The Scavengers of London - Tom Watts

Chapbook RCP6

A6 24 Pages

40 Copies

The Scavengers of London - Tom Watts

SKU: RCP6
£4.00Price
  • Tom Watts, 33, lives and works in southeast London. His poetry has been published in the magazines Equilibrium, Remark, Plus-Que-Parfait, Streetcake, and Department. He has published a dictionary of poetic forms for zimZalla. His work is also included in the anthology Eighteens, published by The Knives Forks and Spoons Press. A chapbook, The Fruit Journal, is forthcoming on The Arthur Shilling Press. Away from poetry, he writes reviews for Rabbit Hole Urban Music, and his short story Wasps was long-listed for the 2010 Fish Short Story Prize. Find him online by putting ‘Feeding The Bear Tom Watts’ into your search engine. He is currently grappling with his first novel. So far the novel is winning.

    About the poems
    During a rummage among the tables at the book market under Waterloo Bridge on the South Bank, I found a large, green hardback called London’s Natural History by R. S. R. Fitter - a renowned British naturalist who was also the director of the Loch Ness Investigation Bureau.
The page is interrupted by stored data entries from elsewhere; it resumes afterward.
Calculated properties

- Zn$_{7}$S$_{4}$Se$_{3}$ (R3m), R3m-ordered, unlike-pair fraction 29%: r²SCAN+D4 (remark: doubtful: it includes the strain energy of another functional's geometry) total energy with respect to the R3m configuration with 14% unlike-atom pairs 0.059 meV/atom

Simulation summary

- free-standing HfO2 slab (parent phase: tetragonal P42/nmc, orientation: (101), cation layers: 6), indexed on a 3.6 × 3.6 × 5.2 Å cell, bare, doped with 1 Ce for Hf per 45 Å² cell, dopants in the outermost cation layer: one-shot HSE06 on r²SCAN+rVV10 orbitals and geometries (remark: the same calculation in r2SCAN+rVV10 missed its lab check; the doped film is only metastable) segregation energy from the film's middle (negative if favorable) -1.078 eV per Ce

Calculated properties

crystal & symmetry & case & theory & remark & result \\
\hline
tetragonal In$_3$GaP$_4$ & P$\bar{4}$m2 & neutral Cu at an interstitial site (Cu$_{i}$), +1.6% biaxial strain in the (001) plane of the ordered structure, 32-atom supercell & GGA-PBE & - & maximum change in position of a host atom 0.082 Å \\
3R graphite (carbon) & - & - & rev-vdW-DF2 & doubtful: the k-points may have missed a band edge, or a crossing of bands & computed ε(lowest unoccupied) − ε(highest occupied) 0.112 eV \\
YSc3AlN5 & Cm & - & GGA-PBEsol & - & average volume per atom 11.3 Å3/atom \\
rhombohedral Cu$_2$SeBr & R3m & (11$\bar{2}$0) surface, 3.9 Å thin film & GGA-PBEsol & - & electronic density of states near the Fermi level (within about 0.2 eV) 0.954 states/eV per atom \\
orthorhombic VPtNi & Imm2 & - & SevenNet-0 (machine-learned potential) & without LO-TO splitting & highest-frequency Γ mode without LO–TO splitting 217 cm^-1 \\
orthorhombic In$_4$GaNAs$_4$ & Imm2 & - & GGA-PBEsol & - & average volume per atom 24.0 Å3/atom \\
hafnium triselenide & - & sheet & PET-MAD-S 1.6 (machine-learned potential) & - & highest Γ-point phonon frequency of the simulation cell 291.5 cm^-1 \\
TiNbSi4 & Pmma & (100) surface, 5.4 Å film & GGA-PBEsol & - & average nearest-neighbour interatomic distance 2.478 Å; z$_{max}$ − z$_{min}$ of the slab's atomic positions 3.864 Å; shortest interatomic distance d$_{min}$ 2.354 Å \\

PET-OMAD-S+D3(BJ) (machine-learned potential) predicts that orthorhombic MoW2Si6 [C222] (+0.5% biaxial strain in the (001) plane) has a lowest optical-branch frequency at the BZ center (negative for an imaginary mode) of 150.7 cm^-1.
PET-MAD-S 1.6 (machine-learned potential) gives La2TiN2S2 [P-6m2] a second-order elastic constant C44 of 9.38 GPa and a polycrystalline Poisson's ratio ν (Hill average) of 0.374.
DFT (PBE) predicts that CsLaSeTe [Pmm2] has an electron effective mass of 0.61 m0.
LAK gives trigonal Bi2SbS3 [P-3m1] (remark: doubtful) a DOS at EF of 0.497 states/eV per atom.
DFT (PBE) gives cubic TiSnSr2O6 [Fm-3m] (at 15 GPa) a hole effective mass (harmonic mean over directions) of 1.079 m0.
PBE+D3(BJ) predicts that BiTe [P-3m1] (+1.6% biaxial strain in the (0001) plane) has a strain energy of 3.489 meV atom⁻¹ and an average in-plane stress (σxx + σyy)/2 (tensile > 0) of 0.999 GPa.
DFT (PBEsol) predicts that a sheet of TiZrSe4 has a nearest-neighbor distance averaged over all atoms of 2.575 angstrom, a vertical distance between the top and bottom atoms of 3.184 angstrom, a unit cell dimension a of 3.605 angstrom, a length of lattice vector b of 6.248 angstrom and a Ti-site bond length averaged over the 6 nearest neighbours of 2.560 angstrom.
SevenNet-l3i5 (machine-learned potential) predicts that GeSb2O6 [R3] has a second-order elastic constant C44 of 29.80 GPa, a polycrystalline Poisson's ratio ν (Hill average) of 0.298, a longitudinal sound velocity vl (polycrystalline) of 4.323 km s⁻¹, a shear sound speed (polycrystalline) of 2.317 km s⁻¹ and an elastic Debye temperature θD of 320.4 K.
DFT (PBE) predicts that monoclinic MoReN2O2 [Pc] (at 6 GPa) has a unit cell dimension a of 4.970 angstrom, a length of lattice vector b of 4.752 angstrom, a c-axis length of 5.209 angstrom, a mass density of 9.527 g/cm3, a nearest-neighbor distance averaged over all atoms of 2.008 angstrom and a shortest Mo nearest-neighbour distance of 2.012 angstrom.
PBE+D3 predicts that orthorhombic Al2Ga3P2Sb3 [Imm2] has a lowest optical-branch frequency at the BZ center (negative for an imaginary mode) of 58.31 cm^-1.
PET-OMat-S (machine-learned potential) predicts that monoclinic NiPd4Ti3Si8 [Pm] has a K0 of 141 GPa.
DFT (PBE) gives tetragonal Zr2TiHfSe8 [I-42m] a formation energy of -1.0 eV/atom.
DFT-LDA predicts that CuGa5Se8 [P-42m] (-3.6% uniaxial strain along [110]) has a strain energy of 8.885 meV atom⁻¹ and an applied uniaxial stress (σ > 0 for tension) of -3.608 GPa.
DFT (PBE) predicts that cubic CuRh [Pm-3m] has a K0 of 184 GPa.
DFT (PBEsol) gives tetragonal Al2CdO4 [I-4] (at 4 GPa) an atomic volume of 13 A^3/atom.
r2SCAN meta-GGA gives orthorhombic TiZrPb2O6 [Pmm2] an atomic volume of 14 A^3/atom.
GFN1-xTB (tight binding) predicts that monoclinic GeSi2N4 [Pm] (remark: doubtful) has an electron effective mass of 1.32 m0.
MACE-MPA-0 (machine-learned potential) gives cubic TlCsBr3 [Fm-3m] an atomic volume of 42 A^3/atom.
DFT (PBEsol) predicts that PbGeSi2O8 [C2/m] has an atomic volume of 10 A^3/atom.
When ScLaO3 (Pnma) is measured, the refractive index is 2.15 (film, ellipsometry at 400 nm). DFT (PBE) predicts that trigonal ScLaO3 [P3m1] (on the lattice of LaYO3) has a lowest optical-branch frequency at the BZ center (negative for an imaginary mode) of 111.0 cm^-1, a direction-averaged optical dielectric constant of 4.832, a long-wavelength refractive index n∞ averaged over polarisation directions of 2.198 and an optical anisotropy Δn (ne − no) of -0.040.
SevenNet-l3i5 (machine-learned potential) predicts that tetragonal HfZrSr2O6 [P4mm] (remark: without LO-TO splitting) has a highest-frequency Γ mode without LO–TO splitting of 745 cm^-1.
When Al2O3 (corundum, R-3c) is measured, the highest zone-centre phonon is 751 cm⁻¹ (ceramic, Raman backscattering). DFT (PBEsol) gives theta-Al2O3 (remark: without LO-TO splitting) a highest-frequency Γ mode without LO–TO splitting of 819 cm^-1.
In experiments on unstrained YIr2 (Fd-3m), the volume is 17.75 Å³/atom (diffraction). DFT (PBEsol) predicts that C15 YIr2 [Fd-3m] (-1.5% biaxial strain in the (001) plane) has an atomic volume of 17 A^3/atom.
CHGNet 0.3.0 (machine-learned potential) predicts that orthorhombic CeSi [Pnma] (-3% uniaxial strain along [010]) has a strain energy of 3.466 meV atom⁻¹ and an applied uniaxial stress (σ > 0 for tension) of -1.541 GPa.
DFT (PBEsol) gives orthorhombic Ti2ZrPb3O9 [Pmm2] (-0.75% uniaxial strain along [100]) an atomic volume of 13 A^3/atom.
DFT (PBE) predicts that monoclinic Ti2BiNaO6 [C2/m] (-2% biaxial strain in the (100) plane) has an electron effective mass of 1.58 m0.
PET-OMAD-S (machine-learned potential) predicts that monoclinic PtZrSe2Te2 [P2/m] (remark: doubtful: it includes the strain energy of another functional's geometry) has a formation energy of -0.7 eV/atom.
Experiment gives unstrained HfO2 (P21/c) a highest zone-centre phonon of 773 cm⁻¹ (Raman scattering). MACE-MPA-0+D3(BJ) (machine-learned potential) predicts that anatase HfO2 [I41/amd] (-0.5% biaxial strain in the (001) plane) (remark: without LO-TO splitting) has a highest-frequency Γ mode without LO–TO splitting of 593 cm^-1.
DFT-LDA predicts that TiCoCuNi [P4mm] has a net spin moment of 0.0 μB per atom.
r2SCAN meta-GGA gives trigonal GaInSSe [P-3m1] (+3.6% biaxial strain in the (0001) plane) a calculated VBM–CBM gap of 0.4 eV.
PBE+D3 predicts that cubic GaLi3 [Fm-3m] (on the lattice of Li3Ag) has an electronic DOS in a window of about ±0.2 eV centered on the Fermi energy of 0.381 states/eV per atom and an average vF of 8.377 10⁵ m/s.
r2SCAN+D3(BJ)-ATM gives rhombohedral ZnCl2 [R-3m] (remark: doubtful) a hole effective mass (harmonic mean over directions) of 1.725 m0.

It is an old, weighty book filled with yellowing pages and a smattering of retro-coloured photographs of odd-looking toads or beds full of cabbages destroyed by brutal caterpillar attacks. Published in 1946, the book is oblivious to the after effects of the war such is Fitter’s obvious obsession with tracking the way London’s nature has changed and been changed by the cities growth. To Fitter it is as if the war was an irrelevance. Nature plows on. I wanted to write a long cento poem dealing with London and the environment, a poem about nature’s ability to just get on with it, everything doing what it must. The book became the source material for my work. All the lines from the Scavenger’s Of London are taken cut and paste style from Fitter’s remarkable book, but instead of describing nature alongside man I imagined nature reclaiming London after man’s extinction. After a period of chaos man is gone and the plants and animals are creeping back onto the streets.